C3 VPLS Overview

Virtual Private LAN Service (VPLS) is a VPN technology that enables Ethernet multipoint services (EMSs) over a packet-switched network infrastructure. VPN users receive an emulated LAN segment that offers a Layer 2 broadcast domain. The end user perceives the service as a virtual private Ethernet switch that forwards frames to their respective destinations within the VPN.

Ethernet is the technology of choice for LANs due to its relative low cost and simplicity. Ethernet has also gained recent popularity as a metropolitan area network (MAN or metro) technology.

A multipoint technology allows a user to reach multiple destinations through a single physical or logical connection. This requires the network to make a forwarding decision based on the destination of the packet. Within the context of VPLS, this means that the network makes a forwarding decision based on the destination MAC address of the Ethernet frame. A multipoint service is attractive because fewer connections are required to achieve full connectivity between multiple points. An equivalent level of connectivity based on a point-to-point technology requires a much larger number of connections or the use of suboptimal packet forwarding.

In its simplest form, a VPLS consists of several sites connected to provider edge devices implementing the emulated LAN service. These provider edge devices make the forwarding decisions between sites and encapsulate the Ethernet frames across a packet-switched network using a virtual circuit or pseudowire. A virtual switching instance (VSI) is used at each provider edge to implement the forwarding decisions of each VPLS. The provider edges use a full mesh of Ethernet-emulated circuits (or pseudowires) to forward the Ethernet frames between provider edges.

NOTE

One security flag is that the broadcast/multicast packet replication occurs in the backbone (PE), and this factor could be high?for example greater than 10 or 20 depending on the number of PEs involved in the VPN. Therefore, what may appear "reasonable" at the U-PE and local loop could have a DoS impact on the backbone itself. This is a deployment planning matter that the network architect should be cognizant of.


VPLS uses a Layer 2 architecture to offer multipoint Ethernet VPNs that connect multiple sites over a metropolitan area network (MAN) or WAN. Other technologies also enable Ethernet across the WAN, including Ethernet over MPLS, Ethernet over Layer 2 Tunneling Protocol Version 3 (L2TPv3), Ethernet over SONET/SDH, and Ethernet Bridging over Any Transport over MPLS (AToM). Even though most VPLS sites are expected to connect via Ethernet, they may connect using other Layer 2 technologies (ATM, Frame Relay, or Point-to-Point Protocol [PPP], for example). Sites connecting with non-Ethernet links exchange packets with the provider edge using a bridged encapsulation. The configuration requirements on the customer edge device are similar to the requirements for Ethernet interworking in point-to-point Layer 2 services.

This section is specific to multipoint constructs.

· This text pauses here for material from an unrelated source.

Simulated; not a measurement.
{"formula": "Ba3U4O12", "space_group": "C2/m", "property": "effective masses", "method": {"name": "r²SCAN+U without spin–orbit coupling or phonons, as the bare bands' conductivity masses, averaged over each edge's carriers at 300 K", "program": "The DFT code and BoltzTraP2 26.3.1"}, "notes": ["A carrier's mass is the harmonic mean over directions.", "The distance to the next band is the least at one k-point, among the states within 0.1 eV of the edge.", "The moments are held in their order, which a real crystal may have lost at 300 K. Another order, even of nearly the same energy, can halve or double a heavy mass.", "Values are capped at 50 mₑ. A heavier mass is only rough, and the interpolation's noise can make it far too light.", "These masses can depend strongly on the U, and with the same U two codes differed by a quarter in one of our tests. Real carriers in such a crystal may hop as small polarons, which are left out.", "In reality an actinide's 5f bands are much changed by spin–orbit coupling and by correlation, which are left out, so the figures for any edge that is made of them are only a rough guide.", "The remaining notes are on the crystal's structure and ground state.", "The ground state's moments on uranium are the spins alone, without the orbital moments that spin–orbit coupling brings. The real moments on uranium, and their order, may be quite different, or they may vanish.", "In our tests on UO₂, CeO₂ and CeF₃, the gap in r²SCAN+U was about 1 to 3 eV too narrow (against the measured gaps in Chen and Kaltsoyannis, J. Phys. Chem. C 126, 11426, 2022; Lukens et al., Chemical Science, 2023; and Itoh et al., Journal of Luminescence, 2009).", "With spin–orbit coupling a gap in r²SCAN+U is usually too narrow, so it needn't be nearer the real one than the gap without.", "r²SCAN+U can choose the wrong magnetic order, or give one to a crystal that really has none.", "With a U, an order of the f orbitals can distort a crystal far more than it really does."], "caution": "Some of these results are doubtful; see the notes after them.", "values": {"electron_mass_mₑ": 4.9, "electron_masses_by_direction_mₑ": {"along b": 2.3, "at 5° from a": 8.9, "at 5° from the normal to the ab plane": 19}, "electron_density_of_states_mass_mₑ": 5.3, "effective_density_of_conduction_states_at_300_K_per_cm3": 3e+20, "distance_to_the_next_conduction_band_of_its_spin_eV": 0.0, "hole_mass_mₑ": 28, "hole_masses_by_direction_mₑ": {"at 3° from the normal to the ab plane": 14, "at 3° from a": 38, "along b": "over 50"}, "hole_density_of_states_mass_mₑ": 12, "effective_density_of_valence_states_at_300_K_per_cm3": 1e+21, "distance_to_the_next_valence_band_of_its_spin_eV": 0.0}, "structure": {"cell": {"a": 12.293, "b": 8.741, "c": 8.76, "beta": 134.49}, "sites": [["Ba", "2a", 0, 0, 0], ["Ba", "2b", 0, 0.5, 0], ["Ba", "2c", 0, 0, 0.5], ["U", "4e", 0.25, 0.25, 0], ["U", "4f", 0.25, 0.25, 0.5], ["O", "4i", 0.2586, 0, 0.5415], ["O", "4i", 0.268, 0, 0.9891], ["O", "8j", 0.009, 0.2146, 0.7467], ["O", "8j", 0.2154, 0.2388, 0.2087]], "relaxed_in": "r²SCAN+U (U = 1 eV on uranium)", "starting_structure": "a calculated one from the Alexandria database"}, "ground_state": {"method": "r²SCAN+U", "program": "dft", "energy_above_hull_meV_per_atom": 46, "magnetic_order": "antiferromagnetic"}, "notes_on_the_results": {"notes": ["Holes: 14.2 mₑ at 3° from the normal to the ab plane, 37.6 at 3° from a and 96 along b, with a harmonic mean of 27.9. Their density-of-states mass, with all bands and valleys, is 11.8 mₑ. At the edge's own wavevector, the next band of its spin lies 0.08 eV lower. Among the states within 0.1 eV of the edge, that vertical distance falls to zero.", "The gap of these bands, 1.26 eV, is well under HSE06's, 2.32, so their edges may be other states than the real ones, or have other shapes.", "The magnetic cell is twice as large as the crystal's primitive cell. That folds the bands, so the next band can be the same one, brought from another wavevector.", "The remaining notes are on the crystal's structure and ground state.", "The crystal's relaxation began in space group Im-3 with 19 atoms in the primitive cell, and didn't keep that symmetry.", "The ground state's band edges weren't searched for again with spin–orbit coupling, so its gap with that may be too wide."], "on_the_method": {"known_error": "We have no test on magnets or on bands as narrow as its electrons' and holes', whose masses depend strongly on the functional and the U, and whose real carriers often hop as small polarons."}}, "run_times": {"this_property": ["r²SCAN+U single point with band energies, 4 runs (38 atoms, 54 k-points, spin-polarised): from 84 s (bands at 32 k-points) to 11 min (bands at 320 k-points) on 16 vCPUs, summing to 29 min.", "BoltzTraP2, band interpolation and Boltzmann transport (38 atoms, 40 bands, 204 irreducible k-points): 5 s on 4 vCPUs (AMD EPYC).", "Together these used 7.8 vCPU-hours."]}}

VPLS is designed for applications that require multipoint or broadcast access. Using established VPLS, service providers can create a Layer 2 "virtual switch" over an MPLS core to establish a distributed network access point (NAP). The NAP permits transparent private peering between multiple service providers (SPs) and delivers connections to multiple sites within a specific metro region.

SP-to-SP VPLS can be supported using either Border Gateway Protocol (BGP) or Label Distribution Protocol (LDP). LDP provides more granular control of communication and quality of service between VPLS nodes, more control per node, and is a consistent signaling option to support MPLS, VPLS, or VPWS, whereas BGP communicates the same information to all nodes participating in a VPLS. The hierarchical VPLS architecture includes customer edge devises connected to provider edge routers that aggregate VPLS traffic before it reaches the network provider edge routers, where the VPLS forwarding occurs. In summary, key VPLS architectural attributes include the use of BGP or RADIUS for discovery membership and the use of LDP to establish pseudowires per broadcast domain instance.